Challenger 2 battle tank on patrol outside Basra. Britain is to send Challengers to Poland to replace tanks that country is sending to Ukraine. Photo MOD (Open Government Licence).

Arms continue to pour into Ukraine and bordering countries, and Britain is one of the biggest suppliers. The government is evasive when challenged for details, but in February and March thousands of anti-tank weapons were supplied to Ukraine, followed by 6,000 missiles in March. 

On 8 April military aid of £100 million was announced, on 23 April a further unspecified amount, and on 1 May a further £300 million. Details are not released, but they include armoured vehicles and long-range artillery.  

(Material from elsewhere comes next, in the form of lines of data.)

ML estimates for known or invented materials (not calculations)

With ML-r2SCAN, we obtain for Al₅As₄In₈P₉ [Cm, No. 8] an E_f of -0.48 eV atom⁻¹.
Calculations on BaLi4Te3 [Pnma] with ML-r2SCAN yield an E_f of -1.40 eV atom⁻¹.
Calculations on Rb₂PtC₂(101̄0) (P3̄m1) grown on TaON(100) (P2₁/c) with ML-r2SCAN+rVV10 with HSE06 band edges yield a valence band step from TaON to Rb₂PtC₂ of 2.89 eV.
With ML-r2SCAN, we obtain for the rubidium orthovanadate (210) surface [Pnma, No. 62] (from the bulk band edges) a valence band maximum below the vacuum level of 4.90 eV.
With ML-r2SCAN+rVV10, we obtain for Pb(111) on RuSi(110) (caesium chloride structure) (remark: this method failed a lab check) a W_sep of 1.47 J/m².
With ML-r2SCAN+rVV10, we obtain for Br₂Mn₂S [I4̄m2, No. 119] a predicted E_gap of 2.58 eV.
Calculations on Bi₂BrISe₂ [P3m1, No. 156] with ML-r2SCAN+rVV10 yield a hole effective mass of 1.08 mₑ.
Calculations on Cu₂FNbO₄ [Pnnm, No. 58] with ML-r2SCAN yield an E_f of -1.88 eV atom⁻¹.
With ML-r2SCAN+rVV10 with HSE06 band edges, we obtain for Pnma MoO3(100) on C2/c Y2MoO6(100) a valence band step from Y₂MoO₆ to MoO₃ of -1.96 eV.
Calculations on amorphous aluminum boron silicon yttrium oxide (Al₀.₅₅B₀.₁₇Si₀.₁₄Y₀.₁₄O₁.₅₇) with ML-r2SCAN+rVV10 (remark: a learned potential made the glass) yield a formation energy per atom (E_form) of -3.16 eV atom⁻¹.
Calculations on the barium cerium indium arsenide Ba₇CeIn₁₅As₁₇ [P1̄, No. 2] with ML-r2SCAN+rVV10 yield an average lattice thermal conductivity κL at 300 K without isotope scattering (Boltzmann transport equation, r2SCAN) of 1.21 W m-1 K-1.
Calculations on Li2NpPbSe4 [P2/m] with ML-r2SCAN+rVV10 yield a hole effective mass of 0.65 mₑ.
With ML-r2SCAN, we obtain for intermetallic Li₄Pm₂TlAl [R3̄m, No. 166] (remark: 4f levels left out) a predicted E_gap of 0.00 eV.
With ML-PBE0, we obtain for Ca8Sc15AlO32 [R-3m] (remark: without LO-TO splitting) a highest optical phonon frequency at Γ of 685 cm^-1.
Calculations on amorphous Zr₃₂.₁Al₃.₁Sr₂.₃La₁.₂O₃₈N₂₃.₃ with ML-r2SCAN with HSE06's shift (remark: a learned potential made the glass; this method failed a lab check) yield a predicted optical gap E_opt from Tauc extrapolation of 3.28 eV.
With ML-r2SCAN, we obtain for intermetallic TiPtPb [F4̄3m, No. 216] (remark: without LO-TO splitting) a highest optical phonon frequency at Γ of 203 cm^-1.
With ML-r2SCAN, we obtain for a-SiO₂/(Ca,Zr)Ox/a-HfO₂ (interlayer with Ca:Zr = 50:50 and 3.6×10¹⁴ cations cm⁻²) (remark: a learned potential made the glass; this method failed a lab check; the HfO2 is largely crystalline) a shift in threshold voltage of -0.494 V.
With ML-r2SCAN+rVV10 with HSE06 band edges, we obtain for MgBe₂N₂(101̄1) (P3̄m1) grown on SnF₄(001) (I4/mmm) a valence band step from SnF₄ to MgBe₂N₂ of 4.87 eV.
With an ML model of a learned potential, we obtain for amorphous Si-Sr-Y-O (cation ratio Si:Sr:Y = 76:12:12) a mass density ρm of 2.83 g/cm³.
With ML-HSE06, we obtain for K3BiS3 [P213] a predicted E_gap of 3.41 eV.
Calculations on the (010) facet of zirconium tantalum rhenium carbide Zr₃Ta₄Re₂C₆ [Fddd, No. 70] with ML-r2SCAN yield an E_surf of 1.95 J/m².
With ML-r2SCAN, we obtain for an amorphous SiO₂–HfO₂ dielectric stack incorporating a layer of Al–La–O with cation fractions of 75% Al and 25% La (remark: a learned potential made the glass; this method failed a lab check; the HfO2 is largely crystalline) a shift in threshold voltage of -0.162 V.
Calculations on an AuIn₂(111) contact to single-layer TiS₃ with ML-r2SCAN+rVV10 with HSE06 band edges (remark: this method failed a lab check) yield an n-type Schottky barrier height of 0.17 eV.
Calculations on the intermetallic Ba₂PdSn (001) surface [P2₁/m, No. 11] with ML-PBEsol yield an E_surf of 0.39 J/m².
Calculations on rhodium at the niobium position in lutetium orthoniobate [P2/c, No. 13] (under the most favorable growth conditions for the defect) with ML-r2SCAN with HSE06 band edges (remark: further charges may be stable) yield an E_form (EF at midgap) of 0.76 eV.
With ML-r2SCAN, we obtain for Cr as a dilute alloying solute in scandium [P6₃/mmc, No. 194] a heat of solution with respect to the pure elemental solute of 0.66 eV.
Calculations on a HfTe₂ contact to single-layer SnO with ML-r2SCAN+rVV10 yield an unrelaxed work of separation W_sep of 0.20 J/m².
Calculations on amorphous Hf48Zr28B24 oxide with ML-r2SCAN+rVV10 (remark: a learned potential made the glass) yield a formation energy per atom (E_form) of -3.46 eV atom⁻¹.
Calculations on Nb₃Al₂C(110) (P4₁32) covered by MnPt(110) (P4/mmm), fit 2 with ML-r2SCAN+rVV10 (remark: this method failed a lab check) yield a W_sep of 3.77 J/m².
Calculations on indium at the zinc position in Ge₂PSb₃Zn₂ [C2, No. 5] (under the most favorable growth conditions for the defect) with ML-r2SCAN with HSE06 band edges (remark: further charges may be stable) yield an E_form (EF at midgap) of 0.61 eV.
With ML-r2SCAN+rVV10, we obtain for Mg3Nb4N4 [Immm] an incompressibility of 177 GPa.
With ML-r2SCAN, we obtain for a crystalline Sb electrode on HfSiO₄ (remark: a learned potential made the glass; this method failed a lab check) a metal gate effective work function of 4.60 eV.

Some 8,000 British troops, about 10 per cent of the regular army, are about to take part in Operation Hedgehog, the largest deployment since the cold war. As well as manoeuvres in Estonia and Latvia, subsidiary operations are taking part in Poland (Exercise Defender) and North Macedonia (Exercise Swift Response.) Headquarters have been established in Latvia and Lithuania. 

In a speech to the Lord Mayor’s Easter Banquet at Mansion House on 27 April, Foreign Secretary Liz Truss told her audience of finance capitalists to expect a long war. She spoke of extending the war to Moldova and Georgia, risking a second Crimean war nearly 170 years after the last, and supplying further heavy weapons, tanks and aeroplanes. 

Truss spoke too of a “global NATO”. She has previously encouraged mercenaries to travel to Ukraine to join Ukrainian forces. 

Escalation

Truss and others are jockeying for position for a putative Conservative leadership contest when Johnson goes, but while her rivals may disagree on detail, they all support escalation in one form or another. Meanwhile the Labour Party strives to outdo the Conservatives in its absolute commitment to NATO.  

War abroad breeds war on the working class at home: tax rises, national insurance increases, caps on pensions, while prices soar. 

The ostensible cause for the Crimean War of 1853 to 1856 was the guardianship of the holy places in Jerusalem. In reality, as Karl Marx pointed out at the time, it was competition between the belligerents for control of the Bosphorus and Black Sea trading routes. 

As Germany rearms, as Finland and Sweden apply for NATO membership, the demand to get Britain out of NATO becomes ever more urgent. There is too much to do here to allow foreign adventures to drag Britain into a conflict.